Re: CMS diff: Jena Full Text Search

2017-11-22 Thread Chris Tomlinson
Hi Andy and Osma,

I posted JENA-1426  since the 
“improve this page” facility didn’t seem to offer any way to add a commit 
message or more extensive explanation of the reasons for the proposed edits and 
they were somewhat extensive. So raising an issue seemed a way to proceed; 
however, after several days with no comments I thought perhaps I should follow 
the published protocol and I made the update as guest on the CMS.

I had several motivations regarding updating the documentation: 1) I wanted to 
present how the current implementation functions in a way that might be more 
useful to users - for example clarifying what can be expected to work and what 
not in terms of using the native Lucene query language, e.g., JENA-1388 
; 2) identify areas that might 
indicate perhaps unintended aspects of the current implementation; and 3) 
understand the code in preparation for developing a proposal for adding 
jena-text highlighting support 
.

Based on Osma’s feedback I will be opening a few issues on JIRA and making 
corrections to the original submission.

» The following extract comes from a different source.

a measured 8.9 (Afanas'ev and Stesmans, 2000).", "The quick quench leaves defects in some films, such as molecules of water, or silicon with under four anions."], "against_photoemission": "This very pair wasn't compared. In the check's SiO₂ on multilayer MoTe₂, the insulator's conduction edge over the channel's valence edge is 0.28 eV below one group's measured value. This design may miss by another amount.", "this_stack": {"electron_barrier_ev": 1.093, "hole_barrier_ev": 4.842, "r2scan_gap_at_one_k_point_ev": 1.511}, "mean_of_all_stacks": {"electron_barrier_ev": 1.732, "hole_barrier_ev": 4.203, "percent_with_a_gap": 100.0}, "partly_crystallised": false, "strongest_bragg_peak_of_the_cations": 0.219, "closest_pair_across_without_hydrogen": {"atoms": "Te–O", "angstrom": 3.02}, "hydrogens_on_no_anion": 0, "oxygens_with_two_or_more_hydrogens": 0, "silicons_with_under_four_anions": 0, "quench_ps": 13.8, "structure_from_learned_potential": {"lattice_angstrom": [[12.271, 0.0, 0.0], [-6.135, 10.627, 0.0], [0.0, 0.0, 25.716]], "sites_fractional": [["Mo", 0.1634, 0.6651, 0.0672], ["Te", 0.8311, 0.3305, 0.9954], ["Te", 0.8275, 0.3306, 0.1358], ["Mo", 0.3305, 0.9971, 0.0653], ["Te", 0.9981, 0.664, 0.9958], ["Te", 0.995, 0.6639, 0.136], ["Mo", 0.1632, 0.1644, 0.0659], ["Te", 0.8302, 0.8308, 0.9946], ["Te", 0.829, 0.8291, 0.1346], ["Mo", 0.3298, 0.4983, 0.0672], ["Te", 0.9969, 0.1659, 0.9962], ["Te", 0.9964, 0.163, 0.1362], ["Mo", 0.4971, 0.831, 0.0658], ["Te", 0.161, 0.4971, 0.9987], ["Te", 0.1627, 0.4977, 0.1371], ["Mo", 0.4967, 0.3299, 0.0655], ["Te", 0.1639, 0.9981, 0.9956], ["Te", 0.1635, 0.9971, 0.1352], ["Mo", 0.6629, 0.6646, 0.064], ["Te", 0.3316, 0.3335, 0.9975], ["Te", 0.3297, 0.33, 0.1357], ["Mo", 0.8301, 0.9971, 0.0653], ["Te", 0.4936, 0.6627, 0.9956], ["Te", 0.4985, 0.665, 0.1358], ["Mo", 0.6639, 0.1636, 0.0648], ["Te", 0.3297, 0.8296, 0.9961], ["Te", 0.3315, 0.832, 0.1365], ["Mo", 0.8303, 0.4973, 0.065], ["Te", 0.4968, 0.1634, 0.995], ["Te", 0.4976, 0.1628, 0.1344], ["Mo", 0.9964, 0.8306, 0.0651], ["Te", 0.6627, 0.4955, 0.9948], ["Te", 0.6628, 0.4992, 0.1332], ["Mo", 0.9951, 0.3304, 0.0673], ["Te", 0.6632, 0.996, 0.9951], ["Te", 0.6644, 0.998, 0.1353], ["O", 0.7436, 0.2834, 0.2979], ["Zr", 0.6211, 0.4002, 0.8199], ["O", 0.7013, 0.561, 0.8619], ["O", 0.3171, 0.5718, 0.4653], ["O", 0.2679, 0.2084, 0.276], ["Zr", 0.7209, 0.9104, 0.4161], ["O", 0.7175, 0.6667, 0.6013], ["Si", 0.2868, 0.2564, 0.835], ["Zr", 0.3802, 0.8524, 0.5903], ["O", 0.153, 0.4628, 0.6753], ["O", 0.3627, 0.6923, 0.3731], ["O", 0.0707, 0.4449, 0.4536], ["O", 0.467, 0.5208, 0.381], ["O", 0.4892, 0.3424, 0.5994], ["O", 0.2204, 0.242, 0.892], ["O", 0.7524, 0.4668, 0.2421], ["O", 0.149, 0.4988, 0.771], ["O", 0.0276, 0.6328, 0.6209], ["Zr", 0.5929, 0.1335, 0.4561], ["Si", 0.9276, 0.8248, 0.7269], ["Zr", 0.3243, 0.238, 0.6399], ["O", 0.1983, 0.0685, 0.6131], ["Zr", 0.2582, 0.1681, 0.353], ["Si", 0.6735, 0.0697, 0.5708], ["O", 0.2442, 0.495, 0.8895], ["O", 0.6745, 0.0544, 0.4039], ["O", 0.4466, 0.563, 0.5783], ["Si", 0.0928, 0.7306, 0.6681], ["Si", 0.1472, 0.8557, 0.3914], ["O", 0.939, 0.5309, 0.3079], ["Si", 0.2029, 0.9509, 0.5894], ["O", 0.7347, 0.3584, 0.6623], ["Si", 0.9381, 0.316, 0.4389], ["O", 0.471, 0.9729, 0.3112], ["Zr", 0.5751, 0.369, 0.3911], ["O", 0.9397, 0.4382, 0.5478], ["Zr", 0.6146, 0.2718, 0.6082], ["O", 0.0326, 0.9716, 0.7368], ["Si", 0.1026, 0.5308, 0.7166], ["O", 0.226, 0.2982, 0.5841], ["Zr", 0.358, 0.7801, 0.4471], ["O", 0.1736, 0.4129, 0.3287], ["Zr", 0.4339, 0.0448, 0.7178], ["O", 0.7395, 0.535, 0.4466], ["O", 0.4618, 0.4274, 0.4903], ["O", 0.9994, 0.7559, 0.7025], ["O", 0.2829, 0.184, 0.5131], ["O", 0.9343, 0.721, 0.2661], ["O", 0.1201, 0.8683, 0.4519], ["O", 0.8071, 0.0521, 0.7116], ["O", 0.4345, 0.3074, 0.8376], ["O", 0.2616, 0.3592, 0.8047], ["Si", 0.0161, 0.6846, 0.306], ["O", 0.818, 0.1262, 0.8098], ["O", 0.7041, 0.7287, 0.4124], ["O", 0.8426, 0.9735, 0.3581], ["Zr", 0.6614, 0.1537, 0.8149], ["Zr", 0.2045, 0.3586, 0.7297], ["O", 0.5767, 0.6127, 0.6801], ["O", 0.2307, 0.194, 0.7142], ["O", 0.16, 0.7391, 0.288], ["O", 0.3688, 0.2556, 0.4172], ["Zr", 0.7019, 0.697, 0.8225], ["O", 0.4514, 0.9681, 0.459], ["O", 0.165, 0.6806, 0.7062], ["O", 0.1998, 0.8576, 0.6373], ["Zr", 0.5802, 0.5217, 0.5637], ["O", 0.5858, 0.2102, 0.3859], ["Si", 0.7892, 0.4306, 0.299], ["O", 0.792, 0.2486, 0.7404], ["O", 0.5842, 0.5435, 0.7756], ["O", 0.1259, 0.2034, 0.3739], ["O", 0.3244, 0.3967, 0.6671], ["O", 0.2034, 0.1168, 0.809], ["Zr", 0.2836, 0.4959, 0.6113], ["O", 0.2616, 0.9987, 0.7373], ["O", 0.9542, 0.2817, 0.3802], ["O", 0.5728, 0.0012, 0.8585], ["O", 0.5605, 0.9724, 0.7532], ["O", 0.3367, 0.9821, 0.565], ["O", 0.6977, 0.4294, 0.5559], ["Si", 0.5284, 0.6114, 0.7383], ["O", 0.8885, 0.7744, 0.4821], ["Si", 0.1883, 0.451, 0.4854], ["O", 0.7139, 0.865, 0.8535], ["O", 0.815, 0.3329, 0.4481], ["O", 0.449, 0.9204, 0.6628], ["Zr", 0.3334, 0.7925, 0.3151], ["Si", 0.41, 0.3288, 0.2719], ["O", 0.7125, 0.4593, 0.3434], ["Si", 0.6958, 0.7326, 0.6509], ["Si", 0.8609, 0.0375, 0.3013], ["O", 0.1904, 0.3211, 0.4828], ["O", 0.4136, 0.4612, 0.2716], ["O", 0.6681, 0.1121, 0.6306], ["Zr", 0.3028, 0.5664, 0.82], ["O", 0.8911, 0.9534, 0.2601], ["Si", 0.8036, 0.3818, 0.7189], ["O", 0.8585, 0.7671, 0.7816], ["Si", 0.7551, 0.6731, 0.4579], ["O", 0.8079, 0.0784, 0.561], ["O", 0.2605, 0.7428, 0.5154], ["O", 0.4561, 0.3046, 0.3292], ["Si", 0.0613, 0.2741, 0.3443], ["Zr", 0.3536, 0.5456, 0.3225], ["O", 0.0207, 0.7458, 0.3634], ["O", 0.5543, 0.9308, 0.5604], ["Zr", 0.6384, 0.9619, 0.6817], ["O", 0.4978, 0.3175, 0.2279], ["Si", 0.4048, 0.2776, 0.4783], ["O", 0.3786, 0.5526, 0.7459], ["O", 0.5027, 0.6555, 0.8514], ["O", 0.3672, 0.6767, 0.2738], ["O", 0.9222, 0.2084, 0.4785], ["O", 0.6004, 0.7573, 0.7606], ["O", 0.1988, 0.9886, 0.3623], ["Si", 0.179, 0.065, 0.7497], ["Si", 0.899, 0.0898, 0.5131], ["O", 0.7323, 0.0393, 0.2906], ["O", 0.0825, 0.8678, 0.5515], ["O", 0.7387, 0.4299, 0.7594], ["O", 0.0344, 0.1101, 0.5315], ["O", 0.1696, 0.4718, 0.5466], ["O", 0.8228, 0.8075, 0.6848], ["Zr", 0.5434, 0.8545, 0.8174], ["O", 0.4568, 0.1682, 0.6594], ["O", 0.6462, 0.8313, 0.6412], ["O", 0.9533, 0.4742, 0.7131], ["Zr", 0.4951, 0.6043, 0.4473], ["O", 0.3593, 0.7463, 0.8191], ["Si", 0.0238, 0.7929, 0.4979], ["Zr", 0.1022, 0.6004, 0.5589], ["O", 0.8233, 0.9664, 0.4778], ["O", 0.68, 0.296, 0.8564], ["Si", 0.8712, 0.1694, 0.7514], ["O", 0.6544, 0.175, 0.5382], ["O", 0.2756, 0.6635, 0.6077], ["O", 0.0199, 0.2455, 0.7409], ["O", 0.6442, 0.6457, 0.5004], ["O", 0.9797, 0.1816, 0.2969], ["O", 0.535, 0.7906, 0.4467], ["Zr", 0.8294, 0.4636, 0.5033], ["O", 0.9943, 0.6472, 0.5049], ["Zr", 0.6413, 0.1094, 0.3296], ["O", 0.534, 0.1729, 0.7693], ["O", 0.5283, 0.2596, 0.4768], ["O", 0.255, 0.8148, 0.3906], ["Si", 0.1786, 0.2245, 0.5292], ["H", 0.793, 0.5578, 0.2391], ["H", 0.9293, 0.7963, 0.272], ["H", 0.9549, 0.0052, 0.2352], ["H", 0.5887, 0.373, 0.2325], ["H", 0.4929, 0.6445, 0.8888], ["H", 0.7823, 0.9508, 0.8486], ["H", 0.1648, 0.1565, 0.9026], ["H", 0.2158, 0.4076, 0.897]]}, "structure_after_r2scan": {"lattice_angstrom": [[12.271, 0.0, 0.0], [-6.135, 10.627, 0.0], [0.0, 0.0, 25.716]], "sites_fractional": [["Mo", 0.1492, 0.6635, 0.0651], ["Te", 0.8184, 0.328, 0.9936], ["Te", 0.8143, 0.3272, 0.1342], ["Mo", 0.3182, 0.9946, 0.0631], ["Te", 0.9845, 0.661, 0.9931], ["Te", 0.9821, 0.6618, 0.1343], ["Mo", 0.1496, 0.1628, 0.0645], ["Te", 0.8169, 0.828, 0.9924], ["Te", 0.8159, 0.8265, 0.1324], ["Mo", 0.3179, 0.4982, 0.0656], ["Te", 0.9844, 0.1634, 0.9941], ["Te", 0.9823, 0.1592, 0.1348], ["Mo", 0.4833, 0.8276, 0.0635], ["Te", 0.1472, 0.4947, 0.9971], ["Te", 0.1487, 0.4955, 0.1353], ["Mo", 0.4836, 0.3255, 0.0647], ["Te", 0.1503, 0.9963, 0.9942], ["Te", 0.1498, 0.9935, 0.1329], ["Mo", 0.6486, 0.6632, 0.0622], ["Te", 0.3202, 0.3328, 0.9971], ["Te", 0.3172, 0.3286, 0.1344], ["Mo", 0.8183, 0.9947, 0.0632], ["Te", 0.4805, 0.6608, 0.9932], ["Te", 0.4858, 0.6642, 0.1346], ["Mo", 0.65, 0.1615, 0.0629], ["Te", 0.3159, 0.8268, 0.9936], ["Te", 0.3184, 0.8298, 0.1342], ["Mo", 0.8191, 0.4954, 0.0634], ["Te", 0.4836, 0.1616, 0.9927], ["Te", 0.4836, 0.1579, 0.1334], ["Mo", 0.9821, 0.826, 0.0629], ["Te", 0.6494, 0.4927, 0.994], ["Te", 0.6507, 0.498, 0.1311], ["Mo", 0.981, 0.3258, 0.0655], ["Te", 0.6509, 0.9945, 0.9935], ["Te", 0.6511, 0.9951, 0.133], ["O", 0.7443, 0.2912, 0.3021], ["Zr", 0.6184, 0.3851, 0.8161], ["O", 0.6975, 0.547, 0.858], ["O", 0.3234, 0.5705, 0.4653], ["O", 0.2692, 0.2088, 0.2788], ["Zr", 0.7237, 0.9154, 0.4174], ["O", 0.725, 0.6633, 0.6015], ["Si", 0.2843, 0.2534, 0.8331], ["Zr", 0.3847, 0.8527, 0.592], ["O", 0.1568, 0.4633, 0.6743], ["O", 0.3765, 0.6977, 0.3743], ["O", 0.0768, 0.4472, 0.4549], ["O", 0.4808, 0.5163, 0.3849], ["O", 0.4947, 0.3439, 0.5999], ["O", 0.2173, 0.239, 0.8894], ["O", 0.7554, 0.4676, 0.241], ["O", 0.1471, 0.4936, 0.7703], ["O", 0.0325, 0.6329, 0.6208], ["Zr", 0.5952, 0.1369, 0.4604], ["Si", 0.9285, 0.8205, 0.7277], ["Zr", 0.3291, 0.2395, 0.6398], ["O", 0.2021, 0.069, 0.6147], ["Zr", 0.2654, 0.1669, 0.355], ["Si", 0.678, 0.0645, 0.5754], ["O", 0.2536, 0.4911, 0.8888], ["O", 0.6799, 0.06, 0.407], ["O", 0.449, 0.5586, 0.572], ["Si", 0.0954, 0.7295, 0.6684], ["Si", 0.1532, 0.8556, 0.3933], ["O", 0.9409, 0.536, 0.3097], ["Si", 0.2078, 0.9521, 0.5909], ["O", 0.7371, 0.355, 0.6592], ["Si", 0.9436, 0.3165, 0.442], ["O", 0.4754, 0.9759, 0.3169], ["Zr", 0.5776, 0.3887, 0.3893], ["O", 0.9466, 0.4418, 0.5473], ["Zr", 0.6163, 0.2659, 0.6054], ["O", 0.0351, 0.9683, 0.7339], ["Si", 0.1044, 0.529, 0.7158], ["O", 0.2301, 0.2996, 0.5849], ["Zr", 0.3657, 0.7824, 0.4487], ["O", 0.1808, 0.414, 0.334], ["Zr", 0.4429, 0.052, 0.718], ["O", 0.7485, 0.5412, 0.4464], ["O", 0.4746, 0.4217, 0.4894], ["O", 0.9985, 0.7517, 0.7018], ["O", 0.2802, 0.1803, 0.5144], ["O", 0.9359, 0.727, 0.2703], ["O", 0.1305, 0.8745, 0.4538], ["O", 0.8025, 0.0466, 0.7123], ["O", 0.4326, 0.3064, 0.8335], ["O", 0.2608, 0.3569, 0.8022], ["Si", 0.0181, 0.6898, 0.3087], ["O", 0.8212, 0.1282, 0.8088], ["O", 0.7086, 0.7325, 0.414], ["O", 0.8467, 0.9753, 0.3603], ["Zr", 0.6629, 0.1489, 0.8146], ["Zr", 0.2041, 0.3566, 0.7281], ["O", 0.5673, 0.6189, 0.6737], ["O", 0.2314, 0.1932, 0.7126], ["O", 0.1633, 0.7453, 0.2919], ["O", 0.3806, 0.2479, 0.4199], ["Zr", 0.7087, 0.6907, 0.8242], ["O", 0.4558, 0.9673, 0.4591], ["O", 0.1668, 0.6796, 0.7068], ["O", 0.2031, 0.8573, 0.6384], ["Zr", 0.5868, 0.5184, 0.5638], ["O", 0.5943, 0.2266, 0.3938], ["Si", 0.7916, 0.4385, 0.2988], ["O", 0.7929, 0.2486, 0.7391], ["O", 0.5969, 0.5751, 0.7691], ["O", 0.1348, 0.2034, 0.3778], ["O", 0.3306, 0.3985, 0.6671], ["O", 0.2014, 0.1141, 0.8068], ["Zr", 0.2933, 0.4982, 0.6109], ["O", 0.2684, 0.0022, 0.7359], ["O", 0.9605, 0.2774, 0.3844], ["O", 0.571, 0.999, 0.8586], ["O", 0.5612, 0.9854, 0.7565], ["O", 0.342, 0.9833, 0.5668], ["O", 0.7031, 0.428, 0.5543], ["Si", 0.5255, 0.6277, 0.7324], ["O", 0.8969, 0.7801, 0.4829], ["Si", 0.1944, 0.4522, 0.4862], ["O", 0.7131, 0.864, 0.8437], ["O", 0.8228, 0.3368, 0.4496], ["O", 0.4504, 0.9154, 0.6656], ["Zr", 0.3373, 0.795, 0.3169], ["Si", 0.411, 0.3283, 0.2722], ["O", 0.7133, 0.4718, 0.3413], ["Si", 0.6995, 0.734, 0.6482], ["Si", 0.8646, 0.0424, 0.3039], ["O", 0.1943, 0.3214, 0.4835], ["O", 0.4178, 0.4625, 0.2747], ["O", 0.6645, 0.1037, 0.6342], ["Zr", 0.3013, 0.5621, 0.8198], ["O", 0.8832, 0.9519, 0.2625], ["Si", 0.805, 0.3807, 0.7161], ["O", 0.8676, 0.7671, 0.7839], ["Si", 0.7637, 0.6791, 0.4584], ["O", 0.8126, 0.0738, 0.5655], ["O", 0.2668, 0.7437, 0.5169], ["O", 0.4586, 0.3053, 0.3299], ["Si", 0.0691, 0.2732, 0.3481], ["Zr", 0.359, 0.5476, 0.324], ["O", 0.0232, 0.7461, 0.3676], ["O", 0.5564, 0.9288, 0.561], ["Zr", 0.6308, 0.9407, 0.6874], ["O", 0.4977, 0.3151, 0.2289], ["Si", 0.4081, 0.2681, 0.4817], ["O", 0.3766, 0.5542, 0.7445], ["O", 0.507, 0.6568, 0.8464], ["O", 0.3643, 0.6738, 0.2761], ["O", 0.9255, 0.2127, 0.4842], ["O", 0.5779, 0.7792, 0.7439], ["O", 0.2077, 0.9868, 0.3627], ["Si", 0.1808, 0.0637, 0.7476], ["Si", 0.9012, 0.0901, 0.5163], ["O", 0.7392, 0.0527, 0.2966], ["O", 0.0875, 0.8701, 0.5531], ["O", 0.7405, 0.4324, 0.7553], ["O", 0.0369, 0.11, 0.5337], ["O", 0.1761, 0.4736, 0.5473], ["O", 0.8157, 0.7976, 0.6887], ["Zr", 0.5379, 0.8527, 0.8171], ["O", 0.4606, 0.1688, 0.6582], ["O", 0.6616, 0.8399, 0.6355], ["O", 0.9552, 0.4722, 0.7106], ["Zr", 0.5035, 0.6059, 0.4502], ["O", 0.3557, 0.7422, 0.82], ["Si", 0.0317, 0.7972, 0.499], ["Zr", 0.1085, 0.6016, 0.5593], ["O", 0.8258, 0.9697, 0.4792], ["O", 0.6826, 0.2938, 0.8549],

I assume that updates should just be 
made as further commits.

Thanks,
Chris



> On Nov 22, 2017, at 6:41 AM, Andy Seaborne  wrote:
> 
> How is this related to JENA-1426?
> 
>Andy
> 
> On 21/11/17 14:48, Osma Suominen wrote:
>> ajs6f kirjoitti 20.11.2017 klo 18:36:
>>> Osma (or anyone else who knows text indexing better than do I, which 
>>> wouldn't take much)-- could you review this? It's got some great useful 
>>> detail about how the indexing works and can be used.
>> Sure, will do.
>> Comments about specific sections below. Generally this is a very good 
>> contribution to the jena-text documentation, which has stagnated a bit.
 +The following illustrates a Lucene document that Jena will create and
 +request Lucene to index:
 +
 +Document<
 +stored, indexed, indexOptions=DOCS 
 
 +indexed, omitNorms, indexOptions=DOCS 
 
 +stored, indexed, tokenized 
 +stored, indexed, omitNorms, indexOptions=DOCS 
 +stored, indexed, tokenized 
 +stored, indexed, omitNorms, indexOptions=DOCS 
 
 +stored, indexed, tokenized 
 +stored, indexed, omitNorms, indexOptions=DOCS 
 +stored, indexed, tokenized 
 +stored, indexed, omitNorms, indexOptions=DOCS 
 
 +>
 +
 +It may be instructive to refer back to this example when considering the 
 various
 +points below.
>> Not sure if this is a perfect illustration. The level of detail is rather 
>> excessive. I know Lucene quite well and I still struggle to understand 
>> what's going on here. Is there another way of presenting this information, 
>> for example just a key-value list that shows the field values that get 
>> stored in the document? I think the field options stored, indexed, 
>> tokenized, omitNorms etc. are unnecessary here or at least should not be so 
>> prominent.
 +The `lang:xx` specification is an optional string, where _xx_ is
 +a BCP-47 language tag. This restricts searches to field values that were 
 originally
 +indexed with the tag _xx_. Searches may be restricted to field values 
 with no
 +language tag via `"lang:none"`. The use of the `lang:xx` is only 
 effective if
 +[multilingual support](#linguistic-support-with-lucene-index) has been 
 configured.
>> The last sentence is not true. You can restrict by language even without 
>> enabling multilingual support, as long as langField has been set.
 +Further, if the `lang:xx` is used then the `property` URI must be supplied
 +in order for searches to work.
>> Not true. The default property should be used if no property was specified.
 +When working with `rdf:langString`s It may be tempting to write:
 +
 +?s text:query "protégé"@fr
 +
 +However, the above will silently fail to return results since the
 +`query string` must be a simple `xsd:string` not an `rdf:langString`.
>> This could be considered a bug - at least it shouldn't fail silently.
 +Even if the default _property_ is `skos:prefLabel` it is necessary
 +to use the above form rather than omitting the `property` argument
 +when restricting the Lucene search to a specific `lang:xx`; otherwise,
 +again there will be no results.
>> Again, not true. I just tested this query against YSO:
>>  ?s text:query ("cat" "lang:en")
>> and it gave a single result, as expected.
 +For a non-default `Field` with no language restriction, the patterns:
 +
 +?s text:query (rdfs:label "protégé")
 +
 +or
 +
 +?s text:query "rdfsLabel:protégé"
 +
 +may be used (see 

Re: CMS diff: Jena Full Text Search

2017-11-22 Thread Andy Seaborne

How is this related to JENA-1426?

Andy

On 21/11/17 14:48, Osma Suominen wrote:

ajs6f kirjoitti 20.11.2017 klo 18:36:
Osma (or anyone else who knows text indexing better than do I, which 
wouldn't take much)-- could you review this? It's got some great 
useful detail about how the indexing works and can be used.


Sure, will do.

Comments about specific sections below. Generally this is a very good 
contribution to the jena-text documentation, which has stagnated a bit.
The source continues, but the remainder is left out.